## INSTRUCTIONS TO FOLLOW
In the entries below, find the line with "density: 9.63 g/cm3" and the line with "[LDA] layered hexagonal Al0.67Sc0.33N"; give again those lines and every line between them, exactly.
# # #
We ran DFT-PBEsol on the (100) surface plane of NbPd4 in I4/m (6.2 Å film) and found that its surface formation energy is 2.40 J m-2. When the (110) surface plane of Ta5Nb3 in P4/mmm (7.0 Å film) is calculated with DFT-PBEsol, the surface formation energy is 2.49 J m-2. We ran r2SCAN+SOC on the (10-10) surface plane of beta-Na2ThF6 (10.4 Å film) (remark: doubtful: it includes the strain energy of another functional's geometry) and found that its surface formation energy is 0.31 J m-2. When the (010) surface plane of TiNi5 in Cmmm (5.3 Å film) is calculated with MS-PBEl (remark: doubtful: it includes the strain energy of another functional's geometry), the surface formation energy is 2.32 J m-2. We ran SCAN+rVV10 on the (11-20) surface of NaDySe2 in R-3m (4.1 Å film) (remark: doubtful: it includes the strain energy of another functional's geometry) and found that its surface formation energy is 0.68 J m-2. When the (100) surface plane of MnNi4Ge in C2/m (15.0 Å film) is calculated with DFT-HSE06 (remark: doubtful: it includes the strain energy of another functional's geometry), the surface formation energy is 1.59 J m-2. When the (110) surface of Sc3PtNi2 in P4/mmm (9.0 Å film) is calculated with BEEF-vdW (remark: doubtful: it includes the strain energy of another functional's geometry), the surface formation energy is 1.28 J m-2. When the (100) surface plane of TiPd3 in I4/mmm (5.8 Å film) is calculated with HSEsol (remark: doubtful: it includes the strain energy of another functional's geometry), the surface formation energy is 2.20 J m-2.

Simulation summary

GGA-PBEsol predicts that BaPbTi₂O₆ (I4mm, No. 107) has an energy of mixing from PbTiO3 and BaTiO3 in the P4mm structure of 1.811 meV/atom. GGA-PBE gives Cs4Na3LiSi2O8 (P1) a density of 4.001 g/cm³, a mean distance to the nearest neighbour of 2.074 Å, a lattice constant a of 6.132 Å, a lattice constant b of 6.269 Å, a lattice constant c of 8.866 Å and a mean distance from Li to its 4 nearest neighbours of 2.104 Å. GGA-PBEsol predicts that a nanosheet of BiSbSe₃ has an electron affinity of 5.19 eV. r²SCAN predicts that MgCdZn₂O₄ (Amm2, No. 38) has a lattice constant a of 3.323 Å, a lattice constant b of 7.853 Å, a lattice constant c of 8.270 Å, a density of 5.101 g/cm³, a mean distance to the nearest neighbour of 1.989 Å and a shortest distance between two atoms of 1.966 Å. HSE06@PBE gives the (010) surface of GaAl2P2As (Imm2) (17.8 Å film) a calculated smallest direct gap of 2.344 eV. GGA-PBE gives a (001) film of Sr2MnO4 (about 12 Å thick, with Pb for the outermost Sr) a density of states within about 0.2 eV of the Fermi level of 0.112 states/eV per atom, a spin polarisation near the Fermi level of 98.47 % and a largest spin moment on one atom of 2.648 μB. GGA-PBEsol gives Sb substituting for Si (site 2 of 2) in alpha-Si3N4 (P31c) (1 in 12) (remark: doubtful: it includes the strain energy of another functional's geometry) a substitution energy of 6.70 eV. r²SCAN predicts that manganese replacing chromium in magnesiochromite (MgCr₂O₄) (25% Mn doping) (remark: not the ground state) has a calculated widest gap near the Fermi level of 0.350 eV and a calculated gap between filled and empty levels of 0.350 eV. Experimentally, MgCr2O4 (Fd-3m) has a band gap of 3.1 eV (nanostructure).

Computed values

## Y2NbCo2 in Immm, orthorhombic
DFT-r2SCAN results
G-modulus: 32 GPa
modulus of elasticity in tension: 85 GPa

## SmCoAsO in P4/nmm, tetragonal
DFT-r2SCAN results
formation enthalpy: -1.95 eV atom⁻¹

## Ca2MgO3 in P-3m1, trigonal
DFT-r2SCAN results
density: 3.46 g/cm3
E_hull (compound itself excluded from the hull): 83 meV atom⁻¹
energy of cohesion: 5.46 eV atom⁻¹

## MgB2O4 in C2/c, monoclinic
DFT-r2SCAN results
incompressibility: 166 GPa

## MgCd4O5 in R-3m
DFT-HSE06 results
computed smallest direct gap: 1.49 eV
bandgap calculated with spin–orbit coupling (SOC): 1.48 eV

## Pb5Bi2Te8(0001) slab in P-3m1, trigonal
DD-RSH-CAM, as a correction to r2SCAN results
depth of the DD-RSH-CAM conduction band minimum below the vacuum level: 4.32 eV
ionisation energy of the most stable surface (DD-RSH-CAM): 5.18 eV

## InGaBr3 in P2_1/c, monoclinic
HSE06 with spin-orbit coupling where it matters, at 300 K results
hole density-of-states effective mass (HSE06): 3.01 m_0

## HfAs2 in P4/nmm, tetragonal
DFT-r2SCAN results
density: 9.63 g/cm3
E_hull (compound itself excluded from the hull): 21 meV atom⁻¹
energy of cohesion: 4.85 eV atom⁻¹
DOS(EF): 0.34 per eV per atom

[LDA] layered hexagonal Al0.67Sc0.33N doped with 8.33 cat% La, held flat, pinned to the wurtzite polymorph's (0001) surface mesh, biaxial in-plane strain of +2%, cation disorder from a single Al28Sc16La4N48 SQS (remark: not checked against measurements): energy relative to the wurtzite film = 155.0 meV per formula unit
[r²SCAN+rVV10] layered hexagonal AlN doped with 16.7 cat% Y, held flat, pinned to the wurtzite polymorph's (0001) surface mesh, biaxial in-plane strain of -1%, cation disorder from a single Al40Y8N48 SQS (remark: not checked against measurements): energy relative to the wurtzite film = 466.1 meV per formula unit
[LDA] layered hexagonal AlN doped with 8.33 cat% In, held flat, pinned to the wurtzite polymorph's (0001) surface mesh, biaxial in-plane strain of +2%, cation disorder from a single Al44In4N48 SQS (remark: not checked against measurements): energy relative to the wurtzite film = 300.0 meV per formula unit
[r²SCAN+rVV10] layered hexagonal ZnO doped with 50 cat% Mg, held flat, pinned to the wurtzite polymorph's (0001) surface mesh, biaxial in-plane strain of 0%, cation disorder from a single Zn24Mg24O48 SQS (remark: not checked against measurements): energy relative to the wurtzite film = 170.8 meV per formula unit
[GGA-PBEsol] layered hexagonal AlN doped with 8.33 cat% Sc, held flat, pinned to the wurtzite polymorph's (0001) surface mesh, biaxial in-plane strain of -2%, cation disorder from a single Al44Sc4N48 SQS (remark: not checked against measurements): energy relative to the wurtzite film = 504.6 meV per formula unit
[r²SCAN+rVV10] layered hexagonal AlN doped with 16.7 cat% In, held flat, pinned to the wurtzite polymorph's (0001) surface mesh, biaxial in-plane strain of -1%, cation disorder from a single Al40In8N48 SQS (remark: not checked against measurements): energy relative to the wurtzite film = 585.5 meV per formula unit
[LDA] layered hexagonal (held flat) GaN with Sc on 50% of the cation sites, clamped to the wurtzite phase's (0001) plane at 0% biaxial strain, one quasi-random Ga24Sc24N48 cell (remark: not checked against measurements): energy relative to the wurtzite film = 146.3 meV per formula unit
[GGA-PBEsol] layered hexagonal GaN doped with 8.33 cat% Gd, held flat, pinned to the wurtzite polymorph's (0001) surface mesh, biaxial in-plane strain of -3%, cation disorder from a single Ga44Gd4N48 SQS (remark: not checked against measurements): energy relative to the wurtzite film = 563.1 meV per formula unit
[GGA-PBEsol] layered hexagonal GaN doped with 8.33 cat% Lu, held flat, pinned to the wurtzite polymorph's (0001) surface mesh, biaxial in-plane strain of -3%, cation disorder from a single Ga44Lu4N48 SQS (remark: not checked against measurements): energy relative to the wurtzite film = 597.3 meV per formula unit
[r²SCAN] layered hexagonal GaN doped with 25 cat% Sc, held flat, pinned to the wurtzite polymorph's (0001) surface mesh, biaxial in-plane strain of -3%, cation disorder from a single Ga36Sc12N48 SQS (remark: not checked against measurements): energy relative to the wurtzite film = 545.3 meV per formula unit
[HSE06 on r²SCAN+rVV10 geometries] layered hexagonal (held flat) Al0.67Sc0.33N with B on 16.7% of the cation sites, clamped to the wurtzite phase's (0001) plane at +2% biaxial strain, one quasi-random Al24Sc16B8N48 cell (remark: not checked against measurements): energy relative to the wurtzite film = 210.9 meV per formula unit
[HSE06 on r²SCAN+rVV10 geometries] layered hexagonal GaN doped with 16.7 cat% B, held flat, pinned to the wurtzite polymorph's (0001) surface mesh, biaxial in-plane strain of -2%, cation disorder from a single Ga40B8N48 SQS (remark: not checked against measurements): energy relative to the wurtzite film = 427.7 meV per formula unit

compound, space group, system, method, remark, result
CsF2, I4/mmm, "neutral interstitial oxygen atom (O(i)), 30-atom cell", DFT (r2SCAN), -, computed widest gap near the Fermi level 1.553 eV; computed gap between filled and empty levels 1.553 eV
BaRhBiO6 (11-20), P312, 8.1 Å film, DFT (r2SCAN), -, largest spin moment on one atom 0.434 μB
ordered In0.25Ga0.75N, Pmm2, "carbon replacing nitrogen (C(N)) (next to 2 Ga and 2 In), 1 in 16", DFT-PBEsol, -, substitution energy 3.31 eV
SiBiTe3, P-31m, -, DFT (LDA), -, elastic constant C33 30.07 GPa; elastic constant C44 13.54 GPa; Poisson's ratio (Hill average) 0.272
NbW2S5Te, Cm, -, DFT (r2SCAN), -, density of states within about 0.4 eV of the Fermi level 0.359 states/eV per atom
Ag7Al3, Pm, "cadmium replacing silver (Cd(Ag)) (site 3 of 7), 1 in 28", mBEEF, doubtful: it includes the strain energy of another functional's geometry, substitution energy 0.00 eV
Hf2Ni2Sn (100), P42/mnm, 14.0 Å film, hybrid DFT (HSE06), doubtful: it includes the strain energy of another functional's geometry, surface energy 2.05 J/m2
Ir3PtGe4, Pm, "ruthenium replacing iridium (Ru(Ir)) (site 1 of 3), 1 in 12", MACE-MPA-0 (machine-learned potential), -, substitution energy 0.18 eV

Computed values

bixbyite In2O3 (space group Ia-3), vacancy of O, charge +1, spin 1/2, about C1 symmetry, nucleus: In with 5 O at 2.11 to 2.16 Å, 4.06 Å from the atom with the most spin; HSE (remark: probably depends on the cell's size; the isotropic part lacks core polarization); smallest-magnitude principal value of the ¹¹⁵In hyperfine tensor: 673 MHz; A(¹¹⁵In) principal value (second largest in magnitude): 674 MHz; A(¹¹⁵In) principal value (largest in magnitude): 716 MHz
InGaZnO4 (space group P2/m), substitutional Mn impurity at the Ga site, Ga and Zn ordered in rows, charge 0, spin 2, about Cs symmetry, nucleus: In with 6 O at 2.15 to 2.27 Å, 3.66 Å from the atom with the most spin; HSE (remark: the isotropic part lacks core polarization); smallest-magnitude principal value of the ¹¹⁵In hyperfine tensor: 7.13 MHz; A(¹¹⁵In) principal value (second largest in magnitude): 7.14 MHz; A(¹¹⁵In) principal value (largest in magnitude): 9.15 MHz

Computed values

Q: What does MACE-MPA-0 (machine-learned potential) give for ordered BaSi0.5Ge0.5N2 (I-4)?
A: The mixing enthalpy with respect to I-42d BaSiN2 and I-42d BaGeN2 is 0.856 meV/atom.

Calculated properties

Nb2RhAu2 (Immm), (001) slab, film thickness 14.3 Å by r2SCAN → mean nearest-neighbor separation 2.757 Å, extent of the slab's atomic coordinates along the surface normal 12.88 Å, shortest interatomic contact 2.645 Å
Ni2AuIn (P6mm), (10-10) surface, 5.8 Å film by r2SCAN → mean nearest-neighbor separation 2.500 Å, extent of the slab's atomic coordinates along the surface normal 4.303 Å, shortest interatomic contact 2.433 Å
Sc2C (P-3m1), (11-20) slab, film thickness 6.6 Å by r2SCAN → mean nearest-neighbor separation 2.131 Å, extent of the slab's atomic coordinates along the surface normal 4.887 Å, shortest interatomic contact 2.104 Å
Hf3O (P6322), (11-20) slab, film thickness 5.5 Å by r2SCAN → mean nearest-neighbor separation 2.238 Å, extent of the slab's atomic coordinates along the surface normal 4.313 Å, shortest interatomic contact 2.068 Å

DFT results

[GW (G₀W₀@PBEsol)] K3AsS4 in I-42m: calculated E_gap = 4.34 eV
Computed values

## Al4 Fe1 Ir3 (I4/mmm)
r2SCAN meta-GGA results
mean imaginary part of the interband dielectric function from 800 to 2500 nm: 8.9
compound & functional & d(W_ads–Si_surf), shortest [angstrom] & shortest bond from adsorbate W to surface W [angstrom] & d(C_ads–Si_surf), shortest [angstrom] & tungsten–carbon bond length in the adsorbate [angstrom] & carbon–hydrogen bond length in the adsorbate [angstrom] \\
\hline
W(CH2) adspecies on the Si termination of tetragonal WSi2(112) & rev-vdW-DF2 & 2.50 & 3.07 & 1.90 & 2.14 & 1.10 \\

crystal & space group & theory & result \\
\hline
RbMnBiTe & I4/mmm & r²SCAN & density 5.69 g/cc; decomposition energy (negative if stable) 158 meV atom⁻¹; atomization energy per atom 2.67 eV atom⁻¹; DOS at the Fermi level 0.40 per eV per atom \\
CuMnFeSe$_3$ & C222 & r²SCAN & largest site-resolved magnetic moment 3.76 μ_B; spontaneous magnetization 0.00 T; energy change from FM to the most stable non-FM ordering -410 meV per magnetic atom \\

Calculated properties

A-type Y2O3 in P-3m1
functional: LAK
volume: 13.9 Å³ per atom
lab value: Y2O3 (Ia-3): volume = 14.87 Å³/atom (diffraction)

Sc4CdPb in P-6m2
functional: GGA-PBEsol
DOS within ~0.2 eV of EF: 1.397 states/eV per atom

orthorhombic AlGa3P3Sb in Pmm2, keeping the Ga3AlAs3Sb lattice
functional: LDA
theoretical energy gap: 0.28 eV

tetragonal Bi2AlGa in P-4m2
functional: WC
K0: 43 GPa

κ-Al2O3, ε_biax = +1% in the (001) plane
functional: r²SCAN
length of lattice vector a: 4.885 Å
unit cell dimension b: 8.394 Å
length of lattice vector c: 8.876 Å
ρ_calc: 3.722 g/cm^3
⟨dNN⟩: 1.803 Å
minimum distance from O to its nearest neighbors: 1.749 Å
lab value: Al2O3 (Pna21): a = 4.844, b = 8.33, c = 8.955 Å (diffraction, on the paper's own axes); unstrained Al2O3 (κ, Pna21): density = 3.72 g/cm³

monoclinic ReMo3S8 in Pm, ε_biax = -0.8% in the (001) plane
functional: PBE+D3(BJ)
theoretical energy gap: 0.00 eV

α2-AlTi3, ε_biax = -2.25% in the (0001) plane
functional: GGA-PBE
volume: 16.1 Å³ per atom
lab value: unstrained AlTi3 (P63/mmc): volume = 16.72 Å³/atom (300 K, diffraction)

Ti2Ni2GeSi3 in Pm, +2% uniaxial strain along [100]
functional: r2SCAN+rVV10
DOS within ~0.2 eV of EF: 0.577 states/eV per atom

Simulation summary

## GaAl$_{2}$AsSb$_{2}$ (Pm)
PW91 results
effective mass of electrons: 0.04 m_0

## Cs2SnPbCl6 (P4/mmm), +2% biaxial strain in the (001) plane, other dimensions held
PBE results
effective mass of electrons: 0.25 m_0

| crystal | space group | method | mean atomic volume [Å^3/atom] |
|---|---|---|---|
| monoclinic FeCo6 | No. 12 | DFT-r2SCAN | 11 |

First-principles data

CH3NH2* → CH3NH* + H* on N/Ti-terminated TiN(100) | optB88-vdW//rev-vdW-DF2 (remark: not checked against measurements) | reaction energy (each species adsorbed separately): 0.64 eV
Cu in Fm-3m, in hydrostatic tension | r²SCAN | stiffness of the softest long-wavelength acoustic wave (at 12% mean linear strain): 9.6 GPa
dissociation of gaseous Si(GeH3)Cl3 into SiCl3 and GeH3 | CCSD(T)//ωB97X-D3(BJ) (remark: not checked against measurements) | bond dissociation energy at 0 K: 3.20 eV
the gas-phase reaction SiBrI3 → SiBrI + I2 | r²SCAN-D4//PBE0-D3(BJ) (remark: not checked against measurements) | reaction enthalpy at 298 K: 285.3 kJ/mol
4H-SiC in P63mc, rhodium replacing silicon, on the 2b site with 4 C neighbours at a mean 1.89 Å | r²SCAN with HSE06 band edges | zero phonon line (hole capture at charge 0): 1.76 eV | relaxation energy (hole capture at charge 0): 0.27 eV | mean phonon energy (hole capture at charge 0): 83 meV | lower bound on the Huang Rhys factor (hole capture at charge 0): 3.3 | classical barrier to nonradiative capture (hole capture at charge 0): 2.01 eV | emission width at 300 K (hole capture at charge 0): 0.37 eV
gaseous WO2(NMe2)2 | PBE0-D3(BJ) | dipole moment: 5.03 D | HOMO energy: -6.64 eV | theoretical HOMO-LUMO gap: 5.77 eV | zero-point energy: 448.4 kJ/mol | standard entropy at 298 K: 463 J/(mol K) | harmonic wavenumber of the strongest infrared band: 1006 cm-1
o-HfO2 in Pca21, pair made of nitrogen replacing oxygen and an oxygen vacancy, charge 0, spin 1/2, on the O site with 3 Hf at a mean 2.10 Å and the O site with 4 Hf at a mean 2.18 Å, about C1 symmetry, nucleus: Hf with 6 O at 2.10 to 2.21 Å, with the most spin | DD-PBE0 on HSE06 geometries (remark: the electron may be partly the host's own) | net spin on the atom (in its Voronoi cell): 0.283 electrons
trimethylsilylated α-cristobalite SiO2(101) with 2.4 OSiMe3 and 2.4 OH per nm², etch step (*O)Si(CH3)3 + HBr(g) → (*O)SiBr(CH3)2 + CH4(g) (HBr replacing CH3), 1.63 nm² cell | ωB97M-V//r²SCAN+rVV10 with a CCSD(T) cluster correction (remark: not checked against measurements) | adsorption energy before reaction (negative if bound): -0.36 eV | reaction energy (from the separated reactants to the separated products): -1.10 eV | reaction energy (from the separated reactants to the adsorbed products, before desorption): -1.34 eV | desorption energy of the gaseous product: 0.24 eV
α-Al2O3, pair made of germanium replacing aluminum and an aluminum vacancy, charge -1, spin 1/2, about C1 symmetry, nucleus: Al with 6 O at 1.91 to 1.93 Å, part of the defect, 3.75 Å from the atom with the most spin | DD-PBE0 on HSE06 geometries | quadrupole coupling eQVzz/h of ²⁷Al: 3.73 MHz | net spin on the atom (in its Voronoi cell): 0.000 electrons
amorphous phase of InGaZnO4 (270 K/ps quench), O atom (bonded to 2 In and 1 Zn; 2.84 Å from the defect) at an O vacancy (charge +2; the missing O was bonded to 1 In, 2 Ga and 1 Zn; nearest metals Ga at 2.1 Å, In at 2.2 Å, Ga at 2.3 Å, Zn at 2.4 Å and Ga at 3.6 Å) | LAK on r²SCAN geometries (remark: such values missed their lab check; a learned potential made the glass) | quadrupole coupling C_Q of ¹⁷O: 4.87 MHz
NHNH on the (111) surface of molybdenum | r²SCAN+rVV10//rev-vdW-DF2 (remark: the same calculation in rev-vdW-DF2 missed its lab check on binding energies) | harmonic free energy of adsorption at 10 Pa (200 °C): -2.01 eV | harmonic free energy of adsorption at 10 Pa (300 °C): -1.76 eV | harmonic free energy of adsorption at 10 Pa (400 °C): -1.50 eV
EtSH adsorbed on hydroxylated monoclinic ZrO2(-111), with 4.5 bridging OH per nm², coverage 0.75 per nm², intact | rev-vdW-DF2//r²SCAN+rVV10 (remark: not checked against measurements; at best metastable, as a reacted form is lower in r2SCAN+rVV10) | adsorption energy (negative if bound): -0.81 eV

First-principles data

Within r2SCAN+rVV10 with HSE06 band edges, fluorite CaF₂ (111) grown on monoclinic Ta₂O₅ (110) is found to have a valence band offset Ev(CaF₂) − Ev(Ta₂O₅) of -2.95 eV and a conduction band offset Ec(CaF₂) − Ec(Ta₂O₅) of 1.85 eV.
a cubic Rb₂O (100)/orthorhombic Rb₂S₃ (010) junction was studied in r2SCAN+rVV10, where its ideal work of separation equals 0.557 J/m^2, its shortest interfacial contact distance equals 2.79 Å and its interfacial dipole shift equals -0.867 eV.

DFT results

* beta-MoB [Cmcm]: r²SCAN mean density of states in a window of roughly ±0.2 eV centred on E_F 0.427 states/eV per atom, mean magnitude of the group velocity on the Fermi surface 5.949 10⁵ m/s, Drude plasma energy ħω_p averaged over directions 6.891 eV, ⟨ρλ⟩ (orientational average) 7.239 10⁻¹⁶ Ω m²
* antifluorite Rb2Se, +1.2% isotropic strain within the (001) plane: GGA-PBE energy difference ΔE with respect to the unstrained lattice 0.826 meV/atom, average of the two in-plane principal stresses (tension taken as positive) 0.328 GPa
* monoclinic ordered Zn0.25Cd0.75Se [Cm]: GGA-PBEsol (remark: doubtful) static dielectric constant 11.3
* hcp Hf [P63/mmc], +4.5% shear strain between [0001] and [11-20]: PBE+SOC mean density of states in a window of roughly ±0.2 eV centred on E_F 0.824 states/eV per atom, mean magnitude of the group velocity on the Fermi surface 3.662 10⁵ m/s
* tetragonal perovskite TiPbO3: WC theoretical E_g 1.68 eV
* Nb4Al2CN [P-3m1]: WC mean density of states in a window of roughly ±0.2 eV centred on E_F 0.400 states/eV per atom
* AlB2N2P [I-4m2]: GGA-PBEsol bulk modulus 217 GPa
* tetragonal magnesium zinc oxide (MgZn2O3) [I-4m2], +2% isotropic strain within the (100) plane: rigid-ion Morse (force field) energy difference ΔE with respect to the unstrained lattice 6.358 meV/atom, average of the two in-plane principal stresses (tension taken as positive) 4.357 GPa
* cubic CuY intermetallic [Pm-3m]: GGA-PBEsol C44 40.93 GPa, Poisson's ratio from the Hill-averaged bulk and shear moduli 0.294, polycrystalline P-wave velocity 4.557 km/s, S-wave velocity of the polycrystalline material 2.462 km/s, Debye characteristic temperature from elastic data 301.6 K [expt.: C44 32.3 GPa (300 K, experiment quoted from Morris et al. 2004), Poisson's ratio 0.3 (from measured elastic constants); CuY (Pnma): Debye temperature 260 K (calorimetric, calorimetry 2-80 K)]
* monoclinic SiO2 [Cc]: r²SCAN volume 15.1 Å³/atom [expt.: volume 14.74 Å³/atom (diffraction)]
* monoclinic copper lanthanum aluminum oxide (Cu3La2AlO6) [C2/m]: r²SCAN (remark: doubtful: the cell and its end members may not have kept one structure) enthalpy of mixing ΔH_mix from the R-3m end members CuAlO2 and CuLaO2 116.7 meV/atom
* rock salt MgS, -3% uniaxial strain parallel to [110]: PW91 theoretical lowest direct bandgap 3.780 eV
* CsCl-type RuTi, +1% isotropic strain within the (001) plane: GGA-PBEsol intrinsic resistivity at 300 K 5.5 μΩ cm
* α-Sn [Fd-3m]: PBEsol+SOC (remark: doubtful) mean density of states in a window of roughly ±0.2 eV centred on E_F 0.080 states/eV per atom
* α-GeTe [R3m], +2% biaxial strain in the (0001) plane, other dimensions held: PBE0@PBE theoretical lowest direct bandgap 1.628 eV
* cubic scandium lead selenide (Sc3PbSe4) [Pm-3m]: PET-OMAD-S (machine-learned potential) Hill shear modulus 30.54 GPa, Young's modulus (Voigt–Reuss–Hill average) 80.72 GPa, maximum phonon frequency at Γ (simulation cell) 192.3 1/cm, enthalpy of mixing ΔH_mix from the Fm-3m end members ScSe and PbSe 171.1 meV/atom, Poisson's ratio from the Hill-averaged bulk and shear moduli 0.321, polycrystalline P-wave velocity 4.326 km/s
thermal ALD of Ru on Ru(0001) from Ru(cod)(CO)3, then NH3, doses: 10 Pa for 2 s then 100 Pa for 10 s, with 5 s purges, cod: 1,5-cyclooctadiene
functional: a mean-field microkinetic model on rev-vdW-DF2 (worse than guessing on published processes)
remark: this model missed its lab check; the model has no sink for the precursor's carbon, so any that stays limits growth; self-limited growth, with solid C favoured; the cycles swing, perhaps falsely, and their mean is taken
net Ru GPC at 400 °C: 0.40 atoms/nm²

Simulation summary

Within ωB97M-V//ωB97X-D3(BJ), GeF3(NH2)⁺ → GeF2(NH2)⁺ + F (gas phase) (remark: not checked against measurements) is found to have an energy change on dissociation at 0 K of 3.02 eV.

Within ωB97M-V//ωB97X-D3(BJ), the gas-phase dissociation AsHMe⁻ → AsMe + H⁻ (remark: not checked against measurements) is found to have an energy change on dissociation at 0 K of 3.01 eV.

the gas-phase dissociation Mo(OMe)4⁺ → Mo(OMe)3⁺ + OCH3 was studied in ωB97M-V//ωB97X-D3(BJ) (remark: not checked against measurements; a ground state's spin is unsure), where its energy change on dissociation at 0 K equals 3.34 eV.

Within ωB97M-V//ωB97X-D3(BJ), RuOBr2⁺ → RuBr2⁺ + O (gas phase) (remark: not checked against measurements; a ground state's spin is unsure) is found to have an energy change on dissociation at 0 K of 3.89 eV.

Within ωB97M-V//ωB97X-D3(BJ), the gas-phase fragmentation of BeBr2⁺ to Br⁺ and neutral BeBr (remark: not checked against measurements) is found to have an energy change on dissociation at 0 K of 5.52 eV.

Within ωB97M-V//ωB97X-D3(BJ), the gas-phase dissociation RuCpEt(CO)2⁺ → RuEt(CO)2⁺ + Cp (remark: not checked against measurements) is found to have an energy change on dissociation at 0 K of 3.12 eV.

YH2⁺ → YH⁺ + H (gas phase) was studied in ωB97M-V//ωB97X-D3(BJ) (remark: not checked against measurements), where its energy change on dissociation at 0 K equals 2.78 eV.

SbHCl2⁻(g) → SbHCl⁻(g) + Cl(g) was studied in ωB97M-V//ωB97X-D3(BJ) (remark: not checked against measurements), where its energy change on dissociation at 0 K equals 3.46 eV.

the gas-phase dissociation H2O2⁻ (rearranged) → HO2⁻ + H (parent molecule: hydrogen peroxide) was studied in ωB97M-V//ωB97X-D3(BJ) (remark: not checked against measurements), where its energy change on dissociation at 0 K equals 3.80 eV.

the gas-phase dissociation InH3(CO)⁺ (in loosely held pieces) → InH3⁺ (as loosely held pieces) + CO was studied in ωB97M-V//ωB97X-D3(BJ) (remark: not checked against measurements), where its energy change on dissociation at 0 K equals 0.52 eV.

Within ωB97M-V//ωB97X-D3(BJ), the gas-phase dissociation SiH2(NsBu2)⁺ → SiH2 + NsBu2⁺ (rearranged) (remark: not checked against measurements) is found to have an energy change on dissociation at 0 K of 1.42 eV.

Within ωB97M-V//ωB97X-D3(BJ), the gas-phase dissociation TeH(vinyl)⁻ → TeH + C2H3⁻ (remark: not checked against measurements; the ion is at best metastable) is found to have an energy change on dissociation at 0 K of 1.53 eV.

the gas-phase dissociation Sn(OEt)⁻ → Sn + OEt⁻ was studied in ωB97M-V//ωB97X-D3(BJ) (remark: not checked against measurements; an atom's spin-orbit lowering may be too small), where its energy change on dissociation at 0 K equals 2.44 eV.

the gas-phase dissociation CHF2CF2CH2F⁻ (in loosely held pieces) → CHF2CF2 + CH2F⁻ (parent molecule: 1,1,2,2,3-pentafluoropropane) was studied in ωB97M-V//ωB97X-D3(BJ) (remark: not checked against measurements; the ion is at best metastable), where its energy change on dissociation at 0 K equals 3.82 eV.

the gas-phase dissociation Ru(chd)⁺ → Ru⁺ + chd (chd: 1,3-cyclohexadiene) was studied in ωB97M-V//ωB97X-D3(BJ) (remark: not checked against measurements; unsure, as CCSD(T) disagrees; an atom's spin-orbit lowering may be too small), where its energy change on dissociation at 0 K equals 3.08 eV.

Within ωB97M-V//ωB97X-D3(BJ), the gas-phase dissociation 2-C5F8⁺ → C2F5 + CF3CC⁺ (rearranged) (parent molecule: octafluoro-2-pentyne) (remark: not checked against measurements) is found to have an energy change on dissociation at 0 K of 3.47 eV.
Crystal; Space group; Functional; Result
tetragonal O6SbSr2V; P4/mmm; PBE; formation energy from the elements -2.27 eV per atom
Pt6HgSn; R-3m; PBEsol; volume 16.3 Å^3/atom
# # #
## RESPONSE FOR THIS EXERCISE
density: 9.63 g/cm3
E_hull (compound itself excluded from the hull): 21 meV atom⁻¹
energy of cohesion: 4.85 eV atom⁻¹
DOS(EF): 0.34 per eV per atom

[LDA] layered hexagonal Al0.67Sc0.33N doped with 8.33 cat% La, held flat, pinned to the wurtzite polymorph's (0001) surface mesh, biaxial in-plane strain of +2%, cation disorder from a single Al28Sc16La4N48 SQS (remark: not checked against measurements): energy relative to the wurtzite film = 155.0 meV per formula unit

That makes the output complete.